_Document section_.
[Start of Attachment]

One of the puzzles of the 2016 campaign, unexpectedly defined by the ascent of a billionaire reality TV star and a septuagenarian Vermont socialist, is why now? Yes, voters are angry, yes, they’re exhausted and disgusted and cynical about everything. But why is everything boiling over in this particular cycle, in this presidential campaign?

Consider: The economic picture is better than it was in 2012, when Republican primary voters settled for Mitt Romney and an incumbent president was re-elected pretty easily. (In both Iowa and New Hampshire, the unemployment rate is less than 4 percent.) The foreign-policy picture is grim in certain ways, but America isn’t trapped in a casualty-heavy quagmire the way we were in 2004, when Democratic voters played it safe with John Kerry and George W. Bush won re-election.

As Michael Grunwald argued recently in Politico, the worst-case scenarios of the post-Great Recession era haven’t materialized. Obamacare is limping along without an imminent death spiral, and health care costs aren’t rising as fast as feared. The deficit has fallen a bit, and inflation is extraordinarily low. The stock market is wobbly, but we haven’t had a double-dip recession.

On the cultural front, out-of-wedlock births are no longer rising. Abortion rates have fallen. Illegal immigration rates are down.

The state of the union isn’t all that one might hope, but it could clearly be a whole lot worse.

So what are Trumpistas and Bern-feelers rebelling against?

One answer might be that they’re fed up with exactly this — the politics of “it could be worse,” of stagnation and muddling through. They aren’t revolting against abject failure, or deep and swift decline. They’re rebelling against decadence.

Now it might sound absurd to cast a figure like Donald Trump, the much-married prince of tinsel and pasteboard, as a scourge of decadence rather than its embodiment.

But don’t just think about the word in moral or aesthetic terms. Think of it as a useful way of describing a society that’s wealthy, powerful, technologically proficient — and yet seemingly unable to advance in the way that its citizens once took for granted. A society where people have fewer children and hold diminished expectations for the future, where institutions don’t work particularly well but can’t seem to be effectively reformed, where growth is slow and technological progress disappoints. A society that fights to a stalemate in its foreign wars, even as domestic debates repeat themselves without any resolution. A society disillusioned with existing religions and ideologies, but lacking new sources of meaning to take their place.

This is how many Americans, many Westerners, experience their civilization in the early years of the 21st century. And both Trump and Bernie Sanders, in their very different ways, are telling us that we don’t have to settle for it anymore.

[End of Attachment]

_Problem description_.
List every person whom the text on the 2016 campaign mentions by both first and last name, in order of first appearance.

_Extracted entries_.
[Start of Attachment]

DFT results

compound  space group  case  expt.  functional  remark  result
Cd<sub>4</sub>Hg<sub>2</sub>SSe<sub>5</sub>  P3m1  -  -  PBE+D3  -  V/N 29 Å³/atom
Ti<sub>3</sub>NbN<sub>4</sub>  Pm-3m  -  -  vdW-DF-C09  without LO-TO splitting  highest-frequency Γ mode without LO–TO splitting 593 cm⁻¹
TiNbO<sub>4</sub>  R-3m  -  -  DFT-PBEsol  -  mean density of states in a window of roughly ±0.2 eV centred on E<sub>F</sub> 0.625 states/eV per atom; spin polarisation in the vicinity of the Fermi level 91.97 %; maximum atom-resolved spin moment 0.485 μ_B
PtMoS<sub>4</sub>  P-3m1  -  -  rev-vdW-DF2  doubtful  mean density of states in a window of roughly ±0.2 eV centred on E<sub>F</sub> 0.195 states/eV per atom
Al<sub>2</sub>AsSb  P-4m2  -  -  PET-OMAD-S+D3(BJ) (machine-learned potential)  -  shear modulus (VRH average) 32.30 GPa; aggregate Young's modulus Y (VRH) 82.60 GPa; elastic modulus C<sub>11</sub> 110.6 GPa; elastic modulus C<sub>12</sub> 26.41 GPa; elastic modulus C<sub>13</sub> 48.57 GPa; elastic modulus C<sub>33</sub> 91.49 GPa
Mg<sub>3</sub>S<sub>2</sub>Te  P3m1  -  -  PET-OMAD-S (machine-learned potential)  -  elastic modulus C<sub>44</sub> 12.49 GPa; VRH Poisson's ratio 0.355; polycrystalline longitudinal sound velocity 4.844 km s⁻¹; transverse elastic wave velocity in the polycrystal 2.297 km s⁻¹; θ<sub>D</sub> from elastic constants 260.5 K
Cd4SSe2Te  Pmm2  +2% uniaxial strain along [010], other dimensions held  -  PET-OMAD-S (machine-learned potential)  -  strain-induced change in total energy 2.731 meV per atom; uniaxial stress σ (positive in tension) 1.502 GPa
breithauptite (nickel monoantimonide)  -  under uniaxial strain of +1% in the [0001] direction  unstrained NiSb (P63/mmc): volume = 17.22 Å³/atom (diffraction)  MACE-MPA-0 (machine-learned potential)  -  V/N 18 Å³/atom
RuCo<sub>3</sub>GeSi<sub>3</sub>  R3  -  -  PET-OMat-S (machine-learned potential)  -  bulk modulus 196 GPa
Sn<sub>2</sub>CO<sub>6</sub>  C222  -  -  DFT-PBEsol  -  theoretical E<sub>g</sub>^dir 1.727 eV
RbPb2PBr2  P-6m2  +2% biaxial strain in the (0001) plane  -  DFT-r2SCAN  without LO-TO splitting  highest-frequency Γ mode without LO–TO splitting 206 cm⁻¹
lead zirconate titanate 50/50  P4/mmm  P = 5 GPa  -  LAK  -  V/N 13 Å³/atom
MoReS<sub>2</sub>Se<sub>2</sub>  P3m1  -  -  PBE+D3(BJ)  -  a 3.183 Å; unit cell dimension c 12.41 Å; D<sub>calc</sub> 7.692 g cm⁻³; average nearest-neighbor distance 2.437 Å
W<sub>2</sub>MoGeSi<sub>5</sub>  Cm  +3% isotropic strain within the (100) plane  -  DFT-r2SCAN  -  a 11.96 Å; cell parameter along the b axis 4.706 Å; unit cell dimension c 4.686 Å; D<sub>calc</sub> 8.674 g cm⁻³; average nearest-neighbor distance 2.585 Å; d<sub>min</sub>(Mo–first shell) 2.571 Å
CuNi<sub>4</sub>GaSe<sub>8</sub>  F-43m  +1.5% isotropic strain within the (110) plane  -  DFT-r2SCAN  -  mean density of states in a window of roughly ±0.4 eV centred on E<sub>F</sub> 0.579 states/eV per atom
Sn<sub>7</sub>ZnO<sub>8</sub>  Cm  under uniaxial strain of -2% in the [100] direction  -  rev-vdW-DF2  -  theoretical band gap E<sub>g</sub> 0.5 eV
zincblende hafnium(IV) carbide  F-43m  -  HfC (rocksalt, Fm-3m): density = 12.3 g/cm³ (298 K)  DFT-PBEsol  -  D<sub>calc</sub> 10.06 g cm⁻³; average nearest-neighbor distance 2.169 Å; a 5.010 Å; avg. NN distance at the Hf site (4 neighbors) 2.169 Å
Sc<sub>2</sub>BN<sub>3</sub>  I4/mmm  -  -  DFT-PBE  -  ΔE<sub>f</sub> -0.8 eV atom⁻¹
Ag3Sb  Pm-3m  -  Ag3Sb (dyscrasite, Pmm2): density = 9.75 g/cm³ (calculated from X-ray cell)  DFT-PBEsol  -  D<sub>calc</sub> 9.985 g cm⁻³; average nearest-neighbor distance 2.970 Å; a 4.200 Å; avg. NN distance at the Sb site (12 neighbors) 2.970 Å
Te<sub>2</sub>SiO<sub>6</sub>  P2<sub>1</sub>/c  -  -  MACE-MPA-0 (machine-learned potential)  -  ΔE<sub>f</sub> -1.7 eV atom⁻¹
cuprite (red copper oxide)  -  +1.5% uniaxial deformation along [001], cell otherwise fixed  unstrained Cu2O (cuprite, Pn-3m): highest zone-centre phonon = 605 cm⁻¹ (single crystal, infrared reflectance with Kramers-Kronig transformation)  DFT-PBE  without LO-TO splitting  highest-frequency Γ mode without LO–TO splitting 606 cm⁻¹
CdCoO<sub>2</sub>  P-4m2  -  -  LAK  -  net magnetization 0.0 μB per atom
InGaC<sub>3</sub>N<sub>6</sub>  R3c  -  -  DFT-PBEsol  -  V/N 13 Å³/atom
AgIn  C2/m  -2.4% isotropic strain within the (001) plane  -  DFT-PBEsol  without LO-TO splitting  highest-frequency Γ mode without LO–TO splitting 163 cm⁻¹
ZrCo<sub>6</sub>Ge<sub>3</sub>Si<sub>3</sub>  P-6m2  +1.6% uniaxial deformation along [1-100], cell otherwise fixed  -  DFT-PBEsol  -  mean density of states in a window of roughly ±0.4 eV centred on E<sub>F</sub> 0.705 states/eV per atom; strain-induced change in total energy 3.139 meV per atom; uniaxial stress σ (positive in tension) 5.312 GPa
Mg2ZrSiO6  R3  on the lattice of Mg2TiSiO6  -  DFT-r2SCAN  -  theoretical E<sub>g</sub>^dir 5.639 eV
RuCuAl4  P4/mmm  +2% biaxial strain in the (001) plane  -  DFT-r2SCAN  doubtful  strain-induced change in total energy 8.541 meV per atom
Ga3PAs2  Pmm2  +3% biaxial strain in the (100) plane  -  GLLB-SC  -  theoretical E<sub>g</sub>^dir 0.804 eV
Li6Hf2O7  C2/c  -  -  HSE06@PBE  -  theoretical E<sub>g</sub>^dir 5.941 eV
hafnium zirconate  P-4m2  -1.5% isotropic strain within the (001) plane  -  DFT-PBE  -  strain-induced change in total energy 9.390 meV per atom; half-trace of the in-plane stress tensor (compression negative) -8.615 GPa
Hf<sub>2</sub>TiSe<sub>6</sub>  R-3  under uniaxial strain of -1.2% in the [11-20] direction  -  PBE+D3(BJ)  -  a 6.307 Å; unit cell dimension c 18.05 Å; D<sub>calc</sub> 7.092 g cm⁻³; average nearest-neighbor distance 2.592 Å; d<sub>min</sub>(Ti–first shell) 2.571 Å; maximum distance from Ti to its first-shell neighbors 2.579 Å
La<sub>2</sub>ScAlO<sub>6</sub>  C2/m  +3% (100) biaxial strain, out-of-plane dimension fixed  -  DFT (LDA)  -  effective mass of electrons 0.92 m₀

[End of Attachment]
[Start of Attachment]

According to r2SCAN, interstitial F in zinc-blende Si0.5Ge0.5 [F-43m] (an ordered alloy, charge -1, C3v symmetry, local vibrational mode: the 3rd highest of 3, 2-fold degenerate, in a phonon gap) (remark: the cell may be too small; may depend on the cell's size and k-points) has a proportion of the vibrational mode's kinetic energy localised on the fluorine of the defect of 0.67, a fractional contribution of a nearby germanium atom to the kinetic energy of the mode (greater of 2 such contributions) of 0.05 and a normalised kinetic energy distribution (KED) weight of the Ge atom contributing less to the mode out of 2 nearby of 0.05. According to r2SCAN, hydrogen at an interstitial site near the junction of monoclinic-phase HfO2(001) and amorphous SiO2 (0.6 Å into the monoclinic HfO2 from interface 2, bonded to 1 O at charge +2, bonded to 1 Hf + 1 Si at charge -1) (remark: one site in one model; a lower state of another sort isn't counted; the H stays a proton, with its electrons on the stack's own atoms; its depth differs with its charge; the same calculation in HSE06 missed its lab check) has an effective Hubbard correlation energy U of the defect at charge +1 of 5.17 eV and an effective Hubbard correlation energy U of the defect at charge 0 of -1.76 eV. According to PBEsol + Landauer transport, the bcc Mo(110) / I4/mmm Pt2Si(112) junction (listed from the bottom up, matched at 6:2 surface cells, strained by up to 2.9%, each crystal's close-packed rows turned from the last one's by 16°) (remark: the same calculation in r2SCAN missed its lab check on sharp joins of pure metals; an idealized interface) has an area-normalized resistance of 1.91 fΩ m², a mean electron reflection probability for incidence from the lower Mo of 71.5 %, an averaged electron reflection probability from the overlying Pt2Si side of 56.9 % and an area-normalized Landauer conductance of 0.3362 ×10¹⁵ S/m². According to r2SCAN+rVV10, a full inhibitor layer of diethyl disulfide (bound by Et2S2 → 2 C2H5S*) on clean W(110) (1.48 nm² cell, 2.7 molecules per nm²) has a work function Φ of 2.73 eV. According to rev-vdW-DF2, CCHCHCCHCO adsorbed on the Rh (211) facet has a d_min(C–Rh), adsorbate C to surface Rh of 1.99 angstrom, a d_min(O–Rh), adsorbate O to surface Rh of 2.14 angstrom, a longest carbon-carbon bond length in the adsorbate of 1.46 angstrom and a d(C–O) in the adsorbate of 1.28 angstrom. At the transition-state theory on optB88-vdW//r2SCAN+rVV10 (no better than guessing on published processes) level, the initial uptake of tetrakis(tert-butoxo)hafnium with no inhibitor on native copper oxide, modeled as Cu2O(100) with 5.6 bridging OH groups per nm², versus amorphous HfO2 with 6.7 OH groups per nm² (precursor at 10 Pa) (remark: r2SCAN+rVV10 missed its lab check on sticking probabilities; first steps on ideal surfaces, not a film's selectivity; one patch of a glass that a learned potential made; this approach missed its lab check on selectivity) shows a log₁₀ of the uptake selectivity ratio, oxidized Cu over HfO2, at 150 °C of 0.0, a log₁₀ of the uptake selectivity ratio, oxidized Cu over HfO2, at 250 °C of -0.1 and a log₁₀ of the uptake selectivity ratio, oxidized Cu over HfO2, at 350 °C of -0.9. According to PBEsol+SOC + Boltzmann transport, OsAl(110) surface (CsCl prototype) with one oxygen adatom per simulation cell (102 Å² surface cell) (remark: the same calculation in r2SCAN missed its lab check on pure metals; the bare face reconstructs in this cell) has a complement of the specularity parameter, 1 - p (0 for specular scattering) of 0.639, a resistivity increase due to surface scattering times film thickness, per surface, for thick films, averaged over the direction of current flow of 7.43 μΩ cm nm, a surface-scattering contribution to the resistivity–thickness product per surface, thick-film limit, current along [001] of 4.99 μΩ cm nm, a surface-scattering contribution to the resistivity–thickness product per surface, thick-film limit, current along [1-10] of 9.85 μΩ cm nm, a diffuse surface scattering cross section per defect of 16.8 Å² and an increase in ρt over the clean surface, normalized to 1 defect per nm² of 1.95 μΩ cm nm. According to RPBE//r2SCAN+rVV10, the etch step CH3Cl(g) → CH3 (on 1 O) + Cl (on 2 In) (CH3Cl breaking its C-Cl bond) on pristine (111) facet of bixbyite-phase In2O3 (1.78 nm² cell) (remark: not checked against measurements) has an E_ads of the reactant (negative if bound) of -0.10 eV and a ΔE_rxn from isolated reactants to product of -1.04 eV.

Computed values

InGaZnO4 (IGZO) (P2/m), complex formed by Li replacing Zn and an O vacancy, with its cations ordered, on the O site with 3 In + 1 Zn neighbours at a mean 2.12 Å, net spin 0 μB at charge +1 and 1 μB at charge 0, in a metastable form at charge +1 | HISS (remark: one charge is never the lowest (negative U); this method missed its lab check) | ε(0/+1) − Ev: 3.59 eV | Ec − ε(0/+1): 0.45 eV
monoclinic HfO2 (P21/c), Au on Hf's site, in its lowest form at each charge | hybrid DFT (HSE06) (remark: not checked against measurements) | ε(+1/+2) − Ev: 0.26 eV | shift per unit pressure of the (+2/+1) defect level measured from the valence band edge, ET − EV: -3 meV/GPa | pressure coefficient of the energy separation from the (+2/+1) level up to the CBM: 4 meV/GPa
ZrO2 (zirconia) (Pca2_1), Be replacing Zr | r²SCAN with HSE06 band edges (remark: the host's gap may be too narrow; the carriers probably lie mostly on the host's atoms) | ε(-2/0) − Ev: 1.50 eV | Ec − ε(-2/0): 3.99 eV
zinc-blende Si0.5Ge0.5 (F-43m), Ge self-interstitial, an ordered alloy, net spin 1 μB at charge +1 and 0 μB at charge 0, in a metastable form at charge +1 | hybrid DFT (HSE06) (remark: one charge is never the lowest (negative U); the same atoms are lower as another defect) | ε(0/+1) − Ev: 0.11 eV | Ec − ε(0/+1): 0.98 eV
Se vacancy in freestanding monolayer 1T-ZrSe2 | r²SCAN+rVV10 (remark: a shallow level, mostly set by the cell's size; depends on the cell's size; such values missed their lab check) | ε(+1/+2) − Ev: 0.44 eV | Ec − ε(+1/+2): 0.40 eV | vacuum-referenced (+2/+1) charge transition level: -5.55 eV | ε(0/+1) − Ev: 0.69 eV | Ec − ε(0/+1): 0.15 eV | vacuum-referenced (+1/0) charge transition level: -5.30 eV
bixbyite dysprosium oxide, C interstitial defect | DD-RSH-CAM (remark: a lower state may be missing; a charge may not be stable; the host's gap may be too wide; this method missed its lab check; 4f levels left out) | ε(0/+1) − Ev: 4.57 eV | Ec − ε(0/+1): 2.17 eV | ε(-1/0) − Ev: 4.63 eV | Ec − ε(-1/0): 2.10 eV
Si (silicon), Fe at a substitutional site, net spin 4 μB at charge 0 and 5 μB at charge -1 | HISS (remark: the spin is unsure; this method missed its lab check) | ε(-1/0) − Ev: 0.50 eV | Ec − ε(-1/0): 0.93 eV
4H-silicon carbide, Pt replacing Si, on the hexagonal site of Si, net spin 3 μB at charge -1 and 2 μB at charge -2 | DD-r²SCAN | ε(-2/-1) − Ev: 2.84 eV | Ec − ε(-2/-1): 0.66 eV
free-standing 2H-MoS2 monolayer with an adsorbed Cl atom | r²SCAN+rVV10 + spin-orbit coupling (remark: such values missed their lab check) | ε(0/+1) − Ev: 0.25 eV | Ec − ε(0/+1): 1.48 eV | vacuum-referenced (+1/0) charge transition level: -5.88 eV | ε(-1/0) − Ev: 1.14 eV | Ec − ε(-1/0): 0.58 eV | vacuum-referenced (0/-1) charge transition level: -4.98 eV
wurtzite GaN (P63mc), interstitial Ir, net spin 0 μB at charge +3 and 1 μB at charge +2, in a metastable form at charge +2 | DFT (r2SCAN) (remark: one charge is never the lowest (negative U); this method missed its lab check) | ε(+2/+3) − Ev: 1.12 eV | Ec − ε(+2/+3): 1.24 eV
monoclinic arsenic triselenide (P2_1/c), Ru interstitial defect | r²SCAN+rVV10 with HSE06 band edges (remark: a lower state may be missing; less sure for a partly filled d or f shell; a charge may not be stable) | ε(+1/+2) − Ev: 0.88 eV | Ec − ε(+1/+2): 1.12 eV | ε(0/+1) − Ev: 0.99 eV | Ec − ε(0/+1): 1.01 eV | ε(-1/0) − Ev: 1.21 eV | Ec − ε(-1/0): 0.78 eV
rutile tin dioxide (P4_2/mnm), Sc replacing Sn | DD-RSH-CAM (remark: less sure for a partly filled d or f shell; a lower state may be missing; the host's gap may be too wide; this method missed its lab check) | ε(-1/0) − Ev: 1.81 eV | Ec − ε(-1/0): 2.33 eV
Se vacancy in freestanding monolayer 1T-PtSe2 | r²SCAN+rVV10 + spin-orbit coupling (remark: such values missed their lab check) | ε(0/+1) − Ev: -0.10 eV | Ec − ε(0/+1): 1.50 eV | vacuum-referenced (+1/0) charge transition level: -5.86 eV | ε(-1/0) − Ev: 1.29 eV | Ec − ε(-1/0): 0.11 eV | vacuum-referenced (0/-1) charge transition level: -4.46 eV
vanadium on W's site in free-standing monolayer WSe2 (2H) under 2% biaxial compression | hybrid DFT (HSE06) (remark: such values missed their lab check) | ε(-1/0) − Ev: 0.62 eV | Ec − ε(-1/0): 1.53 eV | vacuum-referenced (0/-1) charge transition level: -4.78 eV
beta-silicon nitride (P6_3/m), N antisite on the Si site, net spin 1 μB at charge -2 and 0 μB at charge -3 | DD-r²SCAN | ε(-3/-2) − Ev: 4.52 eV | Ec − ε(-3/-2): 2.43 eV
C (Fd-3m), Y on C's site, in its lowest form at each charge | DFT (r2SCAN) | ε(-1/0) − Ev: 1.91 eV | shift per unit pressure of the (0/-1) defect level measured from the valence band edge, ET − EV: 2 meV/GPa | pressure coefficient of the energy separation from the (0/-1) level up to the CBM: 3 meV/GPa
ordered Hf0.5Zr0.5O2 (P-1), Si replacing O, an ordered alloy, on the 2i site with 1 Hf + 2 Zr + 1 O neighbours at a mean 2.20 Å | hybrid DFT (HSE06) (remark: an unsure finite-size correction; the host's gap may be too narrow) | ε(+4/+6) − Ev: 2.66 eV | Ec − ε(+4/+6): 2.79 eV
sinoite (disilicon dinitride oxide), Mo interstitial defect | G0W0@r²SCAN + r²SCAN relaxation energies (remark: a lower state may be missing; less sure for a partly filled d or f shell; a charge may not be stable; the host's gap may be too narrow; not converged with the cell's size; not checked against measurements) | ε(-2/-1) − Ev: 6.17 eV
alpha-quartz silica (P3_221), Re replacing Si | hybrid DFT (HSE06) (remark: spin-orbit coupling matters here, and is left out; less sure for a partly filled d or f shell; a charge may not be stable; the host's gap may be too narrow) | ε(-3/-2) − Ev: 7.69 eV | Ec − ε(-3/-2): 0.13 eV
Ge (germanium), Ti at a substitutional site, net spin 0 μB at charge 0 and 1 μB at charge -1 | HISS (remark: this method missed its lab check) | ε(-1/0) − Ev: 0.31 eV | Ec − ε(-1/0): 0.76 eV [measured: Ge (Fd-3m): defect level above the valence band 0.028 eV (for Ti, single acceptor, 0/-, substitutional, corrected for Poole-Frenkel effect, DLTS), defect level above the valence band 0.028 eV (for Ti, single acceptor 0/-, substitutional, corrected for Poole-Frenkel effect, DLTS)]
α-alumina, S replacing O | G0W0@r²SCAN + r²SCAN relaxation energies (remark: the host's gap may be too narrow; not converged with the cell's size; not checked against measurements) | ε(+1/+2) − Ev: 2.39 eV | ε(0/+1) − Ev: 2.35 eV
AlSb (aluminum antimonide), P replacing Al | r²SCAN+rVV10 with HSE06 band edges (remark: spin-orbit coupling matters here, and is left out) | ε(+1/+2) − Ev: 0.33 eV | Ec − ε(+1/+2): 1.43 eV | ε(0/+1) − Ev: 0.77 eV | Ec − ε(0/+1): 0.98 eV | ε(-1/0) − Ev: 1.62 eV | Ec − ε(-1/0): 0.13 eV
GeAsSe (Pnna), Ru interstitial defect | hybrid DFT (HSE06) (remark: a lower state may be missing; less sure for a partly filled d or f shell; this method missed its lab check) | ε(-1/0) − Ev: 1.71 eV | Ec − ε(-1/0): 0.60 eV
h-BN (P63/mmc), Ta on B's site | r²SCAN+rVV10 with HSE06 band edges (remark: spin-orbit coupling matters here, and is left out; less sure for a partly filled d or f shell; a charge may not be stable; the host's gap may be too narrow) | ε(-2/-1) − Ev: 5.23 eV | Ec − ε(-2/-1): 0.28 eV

[End of Attachment]

_Written solution_.
Mitt Romney, John Kerry, George W. Bush, Michael Grunwald, Donald Trump, Bernie Sanders